Choosing the right college course
How students make their choices of third-level educational courses can be a complex process, starting much further back than the actual process of applying to college.
The steps of discovery along the way, both planned and accidental, can and should be many. They involve, among other things, school career guidance programmes, transition-year work experience programmes, college open days, the inspiration of a teacher, and the example and models of parents and older siblings and other key figures in their lives.
There is an increasing assumption nowadays that most students will continue on from school to further education of some sort. Sometimes it is hard for pupils to visualise what the college experience really is.

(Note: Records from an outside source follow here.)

First-principles data

Task: estimate the DFT-LDA result for tetragonal ordered AlAs0.5Sb0.5 [#122] (remark: doubtful: it includes the strain energy of another functional's geometry).
Answer: formation energy from the elements -0.3 eV/atom

Task: estimate the DFT (PBEsol) result for germanium replacing aluminum (next to 6 Al, 2 Pt and 6 Rh) in monoclinic Al6PtRh5 [#12] (1-in-18 replacement).
Answer: average DOS within approximately ±0.4 eV of the Fermi level 0.312 states/eV per atom

Task: estimate the r2SCAN meta-GGA result for a (11-20)-oriented surface of trigonal Cu5Ni [#164] (5.0 Å thick film).
Answer: net magnetization 0.1 μB/atom

Task: estimate the vdW-DF3-opt1 result for a two-dimensional (2D) nanosheet of rhombohedral VSe2H [#160] (1 monolayer).
Answer: IP 6.1 eV

Task: estimate the DFT-LDA result for a two-dimensional (2D) nanosheet of monoclinic gallium monosulfide (GaS) [#12] (1 monolayer).
Answer: CBM effective mass 0.29 m₀

Q: What does vdW-DF3-opt2 give for a neutral N vacancy (next to 4 Al and 2 In) in InAl3N4 [Cmmm] (32-atom cell)?
A: The calculated max. energy gap near EF is 2.306 eV and the calculated energy gap between occupied and unoccupied states is 0.000 eV.

Task: estimate the r²SCAN-L result for a neutral Ta-on-Nb antisite (site 3 of 4) in TaNb7P8 [Cmm2] (32-atom cell).
Answer: average DOS within approximately ±0.4 eV of the Fermi level 0.252 states/eV per atom

Q: What does MS-PBEl give for a (001)-oriented surface of monoclinic IrScO4 [#14] (10.6 Å thick film)?
A: The work function φ is 5.4 eV.

Q: What does HSEsol give for a (100)-oriented surface of orthorhombic Ru2ScKO6 [#44] (8.4 Å thick film)?
A: The largest local magnetic moment (spin contribution) is 1.197 μB.

Task: estimate the DFT (PBEsol) result for the (100) surface of Sr2TaO4 [I4/mmm] (4.0 Å film).
Answer: work function φ 2.4 eV

Q: What does PET-MAD-S 1.6 (machine-learned potential) give for tetragonal GaRhSr [#129] (remark: without LO-TO splitting)?
A: The top zone-centre optical mode is 228 cm-1.

Task: estimate the mBEEF result for NbWMoS6 [P3m1].
Answer: average DOS within approximately ±0.4 eV of the Fermi level 0.252 states/eV per atom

compound	functional	work of separation [J/m²]	shortest distance across [Å]	interface dipole [eV]
hexagonal BN(0001)/hexagonal AlN(10-10) junction	r2SCAN+rVV10	0.521	1.64	-0.0889
rhombohedral RbHoO2(0001)/hexagonal BN(0001) junction	r2SCAN+rVV10	0.190	3.68	-0.0539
Computed values

Q: What does r²SCAN give for rhombohedral Zr6CN3 [R3]?
A: The lattice parameter along the a axis is 5.675 Å, the cell length c is 15.83 Å, the density is 6.785 g/cm³, the mean nearest-neighbor separation is 2.274 Å, the min. Zr–1NN distance is 2.270 Å and the longest Zr bond length in the first coordination shell is 2.329 Å.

Computed values

c-boron monoarsenide, under biaxial strain of -1% in the (110) plane / PET-OMat-S (machine-learned potential) / energy relative to the unstrained cell 2.822 meV/atom / mean in-plane stress, positive in tension -3.334 GPa
Sn₃Pt₂S₈Se₂ [P3m1], ε_[112̄0] = -0.5%, uniaxial / r2SCAN+D3(BJ) / volume 21.8 Å³/atom
BeLiVO₄ [I4̄] / SevenNet-l3i5 (machine-learned potential) / shear modulus (Hill average) 34.27 GPa / Young's modulus (Hill average) 84.21 GPa / elastic constant C11 88.93 GPa / elastic constant C12 23.82 GPa / elastic constant C13 38.11 GPa / elastic constant C33 88.96 GPa
GaAl2As2Sb [Imm2], +3.6% biaxial strain in the (010) plane, other dimensions held / ωB97X / calculated band gap 5.25 eV
Zr₅MoN₆ [P3̄m1] / rMS-RPBEl / density of states within about 0.4 eV of the Fermi level 0.437 states/eV per atom
L10 NiFe, under biaxial strain of +0.5% in the (110) plane / HSE03 / density of states within about 0.2 eV of the Fermi level 0.351 states/eV per atom / spin polarisation near the Fermi level -38.01 % / largest spin moment on one atom 3.424 μB / energy relative to the unstrained cell 10.93 meV/atom / mean in-plane stress, positive in tension 2.803 GPa [observed: unstrained Fe0.5Ni0.5 (alloy, Fm-3m): ordered moment = 2.54 μB (single crystal, for Fe, 300 K, disordered, neutron scattering)]
Fe₂As₂O₇ [C2/m], same cell size and shape as Fe₂P₂O₇ / PBEsol+U / magnetic moment 0.73 μB/atom
Au2AgSn [P4/mmm] / r²SCAN / formation energy -0.04 eV/atom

Simulation summary

orthorhombic As1 Cr2 P1 (Pmn2_1, no. 31), (100) surface, 7.8 Å thin film by DFT (PBEsol) (remark: doubtful) -> work function 4.5 eV
TiNbC2 (R-3m), (10-10) surface, 5.4 Å film by DFT (r2SCAN) -> DOS within ~0.2 eV of E_F 0.571 states/eV per atom
cubic stannic sulfide (SnS2) (Fd-3m, no. 227) by hybrid DFT (HSE06) -> computed E_g^dir 2.136 eV; vs experiment: SnS2 (CdI2 type (C6), P-3m1): smallest direct gap = 2.88 eV (direct transition, optical absorption)
monoclinic Nb1 O8 Ta1 Y2 (C2, no. 5), bromine-on-oxygen substitution (BrO) (site 1 of 4), substitution level 1/16 by DFT-LDA (remark: doubtful: it includes the strain energy of another functional's geometry) -> substitution energy 5.9 eV
Na4AgAu3Te2Se2 (Fmm2) by DFT (PBEsol) -> ρ 7.303 g/cc, average nearest-neighbour interatomic distance 2.881 Å, cell parameter a 8.674 Å, unit-cell edge length b 8.681 Å, cell parameter along the c axis 14.54 Å, average distance d_avg from Ag to the 12 nearest atoms 3.042 Å
Al1 Ga1 P1 Sb1, film with its surfaces parallel to the (11-20) planes, thickness ≈ 8 Å, indices referred to the ordered cell, N substituted for the outermost Sb by HSE06@PBE -> computed E_g^dir 2.046 eV
GeTe, (100) film, about 12 Å thick, with Pb for the outermost Ge by DFT-LDA (remark: doubtful) -> work function 5.5 eV
monoclinic Pd1 Si2 Ti1 (P2_1/m, no. 11) by PW91 -> DOS within ~0.2 eV of E_F 0.330 states/eV per atom
calcium subnitride (Ca2N), film with its surfaces parallel to the (11-20) planes, thickness t ≈ 9 Å by DFT (r2SCAN) -> work function 2.3 eV
E-phase TiNiSi by PET-OMat-S (machine-learned potential) -> volume per atom 13 A^3/atom; vs experiment: volume = 13.19 Å³/atom (diffraction)
trigonal Ag5 Al5 Cu2 (P3m1, no. 156), lead-on-silver substitution (PbAg) (next to 6 Ag and 6 Al), 20% Pb doping by optB86b-vdW -> DOS within ~0.4 eV of E_F 0.371 states/eV per atom
orthorhombic Pt1 Si2 Ti1 (Pmn2_1, no. 31), (100) surface, 4.0 Å thin film by DFT (PBEsol) -> work function 4.7 eV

Simulation summary

formula; space group; system; functional; average DOS within approximately ±0.4 eV of the Fermi level [states/eV per atom]
HfTi5C3; C2/m; Mo substituting for Hf, 1 in 4; hybrid DFT (HSE06); 0.420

Calculated properties

ZnGa5HfN7 (P1) / r2SCAN meta-GGA / density: 6.85 g/cc / crystal binding energy relative to isolated atoms: 4.70 eV atom⁻¹
tetragonal PtAlSi (P4$_{2}$/mmc) / r2SCAN meta-GGA / density: 8.53 g/cc / signed distance to the hull of all other phases (positive above): -31 meV per atom / crystal binding energy relative to isolated atoms: 5.44 eV atom⁻¹ / N(E$_{F}$): 0.27 per eV per atom
trigonal Mg$_{34}$HgZnSe$_{36}$ (P$\bar{3}$m1) / r2SCAN+rVV10 / density: 4.46 g/cc / signed distance to the hull of all other phases (positive above): 31 meV per atom / crystal binding energy relative to isolated atoms: 3.63 eV atom⁻¹
orthorhombic Be$_{4}$CdPo$_{3}$Te$_{2}$ (Imm2) / r2SCAN meta-GGA / density: 6.49 g/cc / signed distance to the hull of all other phases (positive above): 47 meV per atom / crystal binding energy relative to isolated atoms: 3.00 eV atom⁻¹
orthorhombic MoO$_{3}$ (P2$_{1}$2$_{1}$2$_{1}$) / r2SCAN meta-GGA / density: 3.97 g/cc / signed distance to the hull of all other phases (positive above): 123 meV per atom / crystal binding energy relative to isolated atoms: 5.48 eV atom⁻¹ [experiment: MoO3 (Pnma): density = 4.7 g/cm³ (298 K); MoO3 (orthorhombic, Pnma): cohesive energy = 5.535 eV per atom (atomization energy at 0 K)]
hexagonal Zn$_{2}$Mo$_{3}$O$_{8}$ (P6$_{3}$mc) / r2SCAN meta-GGA / density: 6.36 g/cc / signed distance to the hull of all other phases (positive above): -31 meV per atom / crystal binding energy relative to isolated atoms: 5.27 eV atom⁻¹
trigonal Se$_{2}$S$_{7}$ (P3$_{1}$) / r2SCAN+rVV10 / density: 2.56 g/cc / crystal binding energy relative to isolated atoms: 2.95 eV atom⁻¹
hexagonal SrIn$_{2}$P$_{2}$ (P6$_{3}$/mmc) / r2SCAN+rVV10 / density: 4.83 g/cc / signed distance to the hull of all other phases (positive above): -72 meV per atom / crystal binding energy relative to isolated atoms: 3.65 eV atom⁻¹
| compound | space group | method | remark | ΔE relative to P213 [meV per atom] |
|---|---|---|---|---|
| cubic nickel monosilicide (NiSi) | F-43m | LDA | doubtful: it includes the strain energy of another functional's geometry | 824.6 |
| cubic cobalt monosilicide (CoSi) | F-43m | TPSS | doubtful: it includes the strain energy of another functional's geometry | 1142 |
| orthorhombic ruthenium monosilicide (RuSi) | Pnma | GGA-PBEsol | doubtful: it includes the strain energy of another functional's geometry | 106.8 |
| hexagonal RuGe | P63/mmc | GGA-PBE | - | 509.8 |
| low cristobalite (silica) | - | LDA | doubtful: it includes the strain energy of another functional's geometry | -3.39 |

{"formula": "Mg₂GeSiO₆", "sg": "#146", "xc": "HSE", "calculated band gap [eV]": 6.75}
{"formula": "Sr₂LaI₇", "sg": "#11", "xc": "HSE", "calculated band gap [eV]": 3.68}
{"formula": "LiGdW₂O₈", "sg": "#13", "xc": "r²SCAN+U", "calculated band gap [eV]": 4.01}
{"formula": "Ti₃Ta₆C₇Br₂", "sg": "#156", "xc": "r²SCAN", "calculated band gap [eV]": 0.00}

There is a tendency for some students to choose their third-level options on the basis of the number of points they expect to achieve in the Leaving Certificate, rather than on their particular aptitudes and interests. Many of the subjects offered at third-level do not feature in the second-level curriculum, particular in the latest technological areas. The result is that a considerable number of students discover that they have started on courses that may be unsuitable to them. They need a programme that allows them to discover more about the nature of college courses.
UCD offers an introductory programme, and it will host the 2010 UCD UniLife Summer School from June 8-11 this year. UniLife is aimed at students who are just finishing fifth year who know what discipline they want to pursue at university, but don't know what path to take through their degree.
Students find the summer school very useful in confirming their third-level study decisions and many of them return to study in UCD.
The following subjects will participate in UCD's 2010 summer school: Architecture, Agricultural Science, Food Science and Nutrition, Business, Computer Science, Engineering, History, Law and Science. The students get an intensive immersion in a particular area through lectures, practicals and group activities. They also live on campus for a couple of days and experience life through the evening event programme.
Further information is at www.ucd.ie/myucd/unilife
The University of Limerick also traditionally offers the one-week Introduction to a University Programme (IUP), which has been running now since 1989. This is offered on two separate weeks in June. The programme of interactive learning allows the student gain practical experience of the different career options open to them.
Open days: University College Cork (UCC) hosts a Spring Open Day on Friday for pre-booked school groups of Transition and Fifth Year students. On Saturday, NUI Maynooth hosts an information day for anyone interested in University Life. Individual Faculties and Departments will provide short sample lectures on the courses and subjects on offer in the university. You can talk to students about their experiences and staff will also be available. Information will also be available for mature students, and for students linking from FETAC and BTEC courses. More information can be found on the NUI Maynooth website, at www.nuim.ie /university day Also on Saturday All Hallows College, Drumcondra, Dublin 9, hosts an open day from 12pm-3pm. The college offers undergraduate courses in theology, philosophy, psychology and English literature, as well as a range of postgraduate programmes.